All,
Intrepid asked in the CB for a piece of code that would satisfy the following requirements:
- Identify values in a list with the minimum length
- Identify the maximum string value in the resulting list
- Identify a random value from the resulting list
These have been generalized a bit as hashref keys were involved, but I provided the following straightforward solution:
my @min_keys = sort { length($a) <=> length($b) || $a cmp $b } keys %$
+hashref;
my $min = length $min_keys[0];
for ( 1 .. $#min_keys ) {
if ( length $min_keys[$_] != $min ) {
splice @min_keys, $_;
last;
}
}
# maxstr & random
print join "\t", $min_keys[-1], $min_keys[ rand @min_keys ];
There was a follow on discussion about how this could be done efficiently.
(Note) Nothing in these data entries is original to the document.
Simulation summary

At the SCAN+rVV10 level, Sr4PBiO [I4mm] shows a formation energy of -1.74 eV/atom.

According to DFT-PBEsol, SrZnF4 [Cmcm] has a formation energy of -3.07 eV/atom.

According to DFT-PBEsol, PtAu4In [P-6m2] has a formation energy of -0.01 eV/atom.

At the mBEEF level, HfWNbC3 [P3m1] shows a formation energy of -0.47 eV/atom.

According to r2SCAN+rVV10, Ir3RuO8 [Immm] has a formation energy of -1.05 eV/atom.

At the hybrid DFT (HSE06) level, KRb3I4 [Cmmm] shows a formation energy of -1.70 eV/atom.

According to DFT (LDA), Nb3Ga2 [P4/mbm] has a formation energy of -0.42 eV/atom.

At the hybrid DFT (HSE06) level, InAlAsSb [P4/mmm] shows a formation energy of 0.00 eV/atom.

At the RPA@r2SCAN level, As2SeTe2 [R-3m] shows a formation energy of -0.04 eV/atom.

At the DFT-PBEsol level, Sc6Si2BC [C2/m] shows a formation energy of -0.56 eV/atom.

According to DFT (LDA), cubic double perovskite Pb2InNbO6 (remark: doubtful: it includes the strain energy of another functional's geometry) has a formation energy of -2.03 eV/atom.

At the DFT-PBEsol level, SnSiCo6Ge4 [P6/mmm] shows a formation energy of -0.29 eV/atom.

At the r2SCAN+rVV10 level, WSn2S6 [R-3] shows a formation energy of -0.59 eV/atom.

According to BEEF-vdW, TaIn2O4 [Imma] (remark: doubtful: it includes the strain energy of another functional's geometry) has a formation energy of -1.80 eV/atom.

According to optB86b-vdW, BaSr3Ti4O12 [Amm2] (remark: doubtful: it includes the strain energy of another functional's geometry) has a formation energy of -3.43 eV/atom.

At the MACE-MPA-0 (machine-learned potential) level, Nb3Mo2Ru [Cmmm] shows a formation energy of -0.21 eV/atom.

At the DFT (r2SCAN) level, Rb2Ga2As2O [C2/m] shows a formation energy of -1.00 eV/atom.

According to DFT (r2SCAN), La2Pt4InSn3 [P-4m2] has a formation energy of -0.98 eV/atom.

At the SevenNet-0 (machine-learned potential) level, HfAsO4F [C2/m] shows a formation energy of -2.44 eV/atom.

According to PET-MAD-S 1.6 (machine-learned potential), MgZn4S3Se2 [I-4m2] has a formation energy of -1.06 eV/atom.

At the DFT-PBEsol level, HfS2 [Pca2_1] shows a formation energy of -1.51 eV/atom.

According to DFT (LDA), Cu5Hg [Cmmm] has a formation energy of 0.06 eV/atom.

At the DFT (r2SCAN) level, YHgSTe [R-3m] (remark: doubtful: it includes the strain energy of another functional's geometry) shows a formation energy of -1.23 eV/atom.

According to MACE-MPA-0 (machine-learned potential), CoNi3Cu3 [I4mm] has a formation energy of 0.06 eV/atom.

At the DFT (r2SCAN) level, ZrScRu [Pmmm] shows a formation energy of -0.46 eV/atom.

At the RPA@r2SCAN level, Rh2Al3 [P-3m1] shows a formation energy of -0.81 eV/atom.

According to SevenNet-l3i5 (machine-learned potential), C12Cl8N4S2 [C2/m] (remark: doubtful: it includes the strain energy of another functional's geometry) has a formation energy of 0.23 eV/atom.

According to hybrid DFT (HSE06), Tl2TaSBr5 [I4mm] has a formation energy of -1.03 eV/atom.

According to DFT-PBEsol, VMnAl2 [P4/mmm] has a formation energy of -0.21 eV/atom.

At the vdW-DF-cx level, Ta7Ru [I4/mmm] shows a formation energy of -0.13 eV/atom.

According to DFT-PBEsol, Mn5In [Cmmm] has a formation energy of 0.14 eV/atom.

At the BLYP+D3(BJ) level, C16H48Ge4Al2P2 [P-1] (remark: doubtful: it includes the strain energy of another functional's geometry) shows a formation energy of -0.19 eV/atom.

First-principles data

## BiIn₃S₆ (P2₁/m)
r2SCAN+rVV10 results
volume: 23.1 A^3/atom

## CaO₅V₃ (Cmcm)
r2SCAN+rVV10 results
formation energy from the elements: -2.79 eV/atom

## Ir₂P₂Sr (P3₂21)
HSE06 hybrid DFT results
computed min. direct gap: 0.64 eV

## spiroffite-type Co₂O₈Te₃
r2SCAN+U results
computed electronic band gap: 3.23 eV

## Pt6ZnIn (P4/mmm)
Eliashberg theory (on r2SCAN's linear response, with PBEsol's spin-orbit correction) results
electron–phonon coupling constant times mean square phonon energy (r2SCAN, including any spin–orbit correction): 77 meV²
logarithmic average phonon frequency ω_log in r2SCAN, including any spin-orbit correction: 10.3 meV

## MgSe₃Zn₂ (Cc)
derived from AMSET without the carriers' screening of phonons (r2SCAN's bands fitted to HSE06's, with spin-orbit coupling), and from the phonons' Boltzmann equation (r2SCAN+rVV10) results
dimensionless figure of merit at 900 K, optimised over electron concentration, with the phonon thermal conductivity scaled from 300 K: 0.125

## YZrN2 (R-3m)
Meep, on r2SCAN results
extinction ratio of the wire grid at 365 nm: 6.8 dB
transmission of the wire grid at 365 nm: 79 %

## hexagonal Li₂O₂
strained cells' levels (r2SCAN, without spin-orbit coupling) results
hole deformation potential: 1.3 eV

DFT results

- tetragonal NiLaSrO4 (space group I4mm), (100) surface, 7.6 Å film: PBEsol+DMFT largest lasting moment of a d shell in the paramagnet 1.161 μB, largest instantaneous moment of a d shell 1.510 μB
- tetragonal InCrHf2 (space group P4/mmm): PBEsol+DMFT largest lasting moment of a d shell in the paramagnet 0.295 μB, largest instantaneous moment of a d shell 1.876 μB, mass enhancement of the quasiparticles 1.194
- cubic AlMoWTi (space group F-43m), (110) surface, 4.4 Å film: PBEsol+DMFT largest lasting moment of a d shell in the paramagnet 0.127 μB, largest instantaneous moment of a d shell 1.740 μB, mass enhancement of the quasiparticles 1.077
- CuAl2-type iron digermanide: PBEsol+DMFT largest lasting moment of a d shell in the paramagnet 0.915 μB, largest instantaneous moment of a d shell 1.891 μB, mass enhancement of the quasiparticles 2.558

Within PBE, the lithium hafnium selenide Li$_6$Hf$_2$Se$_7$ (C2/c) is found to have an average electron effective mass of 1.25 m_0.
trigonal ordered AlTe0.25Se0.25S0.5 (P3m1) was studied in LAK, where its average electron effective mass equals 0.70 m_0.
Within PBEsol, the nickel bismuth hafnium oxide NiBi$_2$HfO$_6$ (R3) is found to have an average electron effective mass of 1.30 m_0.
the lead hafnium titanium oxide Pb$_2$HfTiO$_6$ (Pmm2) was studied in RPBE (remark: doubtful), where its average electron effective mass equals 1.17 m_0.
B2 CsH (applied [110]–[001] shear of +0.75%) was studied in PBE (remark: doubtful), where its average electron effective mass equals 0.38 m_0.
Sc2GeSiO7 (Cm) was studied in LDA, where its average electron effective mass equals 2.22 m_0.
the lithium bismuth titanium oxide LiBiTi$_2$O$_6$ (P4/mmm) was studied in PBE (remark: doubtful), where its average electron effective mass equals 0.71 m_0.
Within PBEsol, the indium gallium aluminum phosphide In$_2$GaAl$_2$P$_5$ (R3m) is found to have an average electron effective mass of 0.13 m_0.
cubic PbTiO$_3$ (Pm$\bar{3}$m) was studied in r²SCAN (remark: doubtful), where its average electron effective mass equals 0.72 m_0.
HfTiO4 (I-4m2) (-1.2% biaxial strain in the (001) plane) was studied in r²SCAN, where its average electron effective mass equals 0.87 m_0.
TaSbS$_5$ (Pm) was studied in PBEsol (remark: doubtful: the gap is so narrow that the bands may be inverted), where its average electron effective mass equals 0.52 m_0.
Within PBE, the cesium yttrium fluoride CsYF$_4$ (R$\bar{3}$m) is found to have an average electron effective mass of 0.48 m_0.
rock-salt KBr (Fm-3m) was studied in PBE+D3(BJ)+SOC, where its average electron effective mass equals 0.39 m_0. In the lab, it shows an electron mass of 0.7 m_e (polaron mass, low temperature, cyclotron resonance).
Within GLLB-SC, Sn$_2$GeSi$_7$ (Cm) is found to have an average electron effective mass of 0.27 m_0.
Within GLLB-SC, Mo$_4$SeTe$_7$ (Pm) (biaxial ε$_∥$ = +1.5%, (001) plane) is found to have an average electron effective mass of 0.85 m_0.
Within PBE, Sb$_2$O$_3$ (P$\bar{3}$m1) is found to have an average electron effective mass of 0.24 m_0.
LaLuSi$_2$O$_7$ (C2) was studied in revPBE, where its average electron effective mass equals 0.57 m_0.
Within PBEsol, TiSiO4 (F-43m) (at 1.5 GPa) (remark: doubtful) is found to have an average electron effective mass of 3.48 m_0.
intermetallic Ba$_3$Sn$_2$ (P4$_3$2$_1$2) (uniaxial strain ∥ [001]: -1.5%) was studied in mBJ (remark: doubtful: the k-points may have missed a band edge, or a crossing of bands), where its average electron effective mass equals 1.05 m_0.
SiGe$_5$N$_8$ (I$\bar{4}$) (+1.5% biaxial strain in (001), no Poisson relaxation) was studied in LAK, where its average electron effective mass equals 0.25 m_0.
the tin platinum sulfide SnPtS$_4$ (P3m1) was studied in r²SCAN, where its average electron effective mass equals 0.54 m_0.
Within LDA, the lead zirconium titanium oxide Pb$_2$ZrTiO$_6$ (R3m) (biaxial ε$_∥$ = +1%, (0001) plane) (remark: doubtful) is found to have an average electron effective mass of 0.52 m_0.
vacancy-ordered double perovskite Cs$_2$HfI$_6$ was studied in GLLB-SC (remark: doubtful), where its average electron effective mass equals 1.18 m_0.
GeBi2Sb2Te7 (P3m1) (-2.4% biaxial strain in the (0001) plane) was studied in rev-vdW-DF2 (remark: doubtful: the gap is so narrow that the bands may be inverted), where its average electron effective mass equals 0.15 m_0.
First-principles data

| Crystal | Symmetry | System | Theory | Remark | Result |
|---|---|---|---|---|---|
| TaPd$_9$Zn$_2$ | P4/mmm | neutral Zn vacancy defect, vs. pure elements, 48 atoms/cell | r2SCAN+SOC | doubtful: it includes the strain energy of another functional's geometry | formation energy 2.60 eV |
| Y$_2$NiZn | - | film, in (110) orientation,, around 10 angstroms thick, outermost yttrium swapped out for lutetium | HSE06 hybrid DFT | - | DOS near E$_F$ (about ±0.2 eV) 0.542 states/eV per atom |
| Zn$_4$SSePo$_2$ | I$\bar{4}$2m | - | TASK | - | hole conductivity effective mass (directional harmonic mean) 0.224 m_0 |
| CaYAgCu | F$\bar{4}$3m | neutral Ca vacancy defect, 32-site supercell | r2SCAN meta-GGA | - | mean outward NN displacement Δr around the defect 0.072 Å; maximum host-atom displacement Δr$_{max}$ 0.126 Å |
| Sn2PtS5Se | Cm | sheet, 1 layer | r2SCAN+D3(BJ) | - | avg. NN distance r$_{NN}$ 2.473 Å; out-of-plane distance between the outermost atoms 2.984 Å; a-axis length 3.647 Å; b 18.84 Å |
| Ni8N | Fm-3m | - | HSE06 hybrid DFT | - | theoretical VBM–CBM gap 0.00 eV |
| SrAlSiH(11$\bar{2}$0) surface | P3m1 | t$_{film}$ = 16.8 Å | DFT (PBEsol) | - | surface energy 1.03 J m-2 |
| CaLaPd$_4$Ge$_2$ | P$\bar{6}$m2 | - | r2SCAN+SOC | - | DOS near E$_F$ (about ±0.2 eV) 0.543 states/eV per atom |
| Pd3Au12In | P4/mmm | neutral Pd vacancy (site 1 of 2), 32-atom cell, from the pure elements | MS1 | doubtful: it includes the strain energy of another functional's geometry | formation energy 0.83 eV |
| TiNi$_3$Al$_4$ | I4/mmm | - | HSEsol | - | DOS near E$_F$ (about ±0.2 eV) 0.325 states/eV per atom; near-E$_F$ spin polarization -27.56 %; largest on-site spin moment 0.975 μ_B |
| In$_7$P$_5$As$_2$ | I$\bar{4}$m2 | substitutional Pb on the In site (site 2 of 4), 1/14 substitution | r2SCAN+rVV10 | - | theoretical max. energy gap near E$_F$ 0.310 eV; theoretical HOMO-LUMO gap 0.000 eV |
| Ge$_2$AlTaO$_6$ | R3 | free-standing 2D crystal, 2L | rev-vdW-DF2 | doubtful | VBM depth below vacuum 5.66 eV |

While
some were interested in a general solution that may be incorporated into
List::Util, I felt a variation of the watermark algorithm was all that was needed to satisfy all the requirements in a single pass:
my @list = qw(zero one two three four five six seven eight nine ten el
+even twelve);
my ($maxstr, $random) = find_shortest( @list );
print join "\t", $maxstr, $random;
sub find_shortest {
my ($pos, $len, $maxstr, @min) = (0, undef, '', 0, undef);
my %dispatch = (
-1 => sub {
($len, $pos) = (length($_), 0);
($min[$pos], $maxstr) = ($_, $_);
},
0 => sub {
$min[++$pos] = $_;
$maxstr = $_ if $_ gt $maxstr;
},
1 => sub { return },
);
for ( @_ ) {
if ( ! defined $len ) {
$len = length();
($min[$pos], $maxstr) = ($_, $_);
next;
}
$dispatch{ length($_) <=> $len }->();
}
return ($maxstr, (@min[0..$pos])[rand $pos]);
}
There are still ways to improve on it, but I thought it was neat and only required a minimal amount of extra effort. How could you improve (keeping the original 3 requirements in mind)?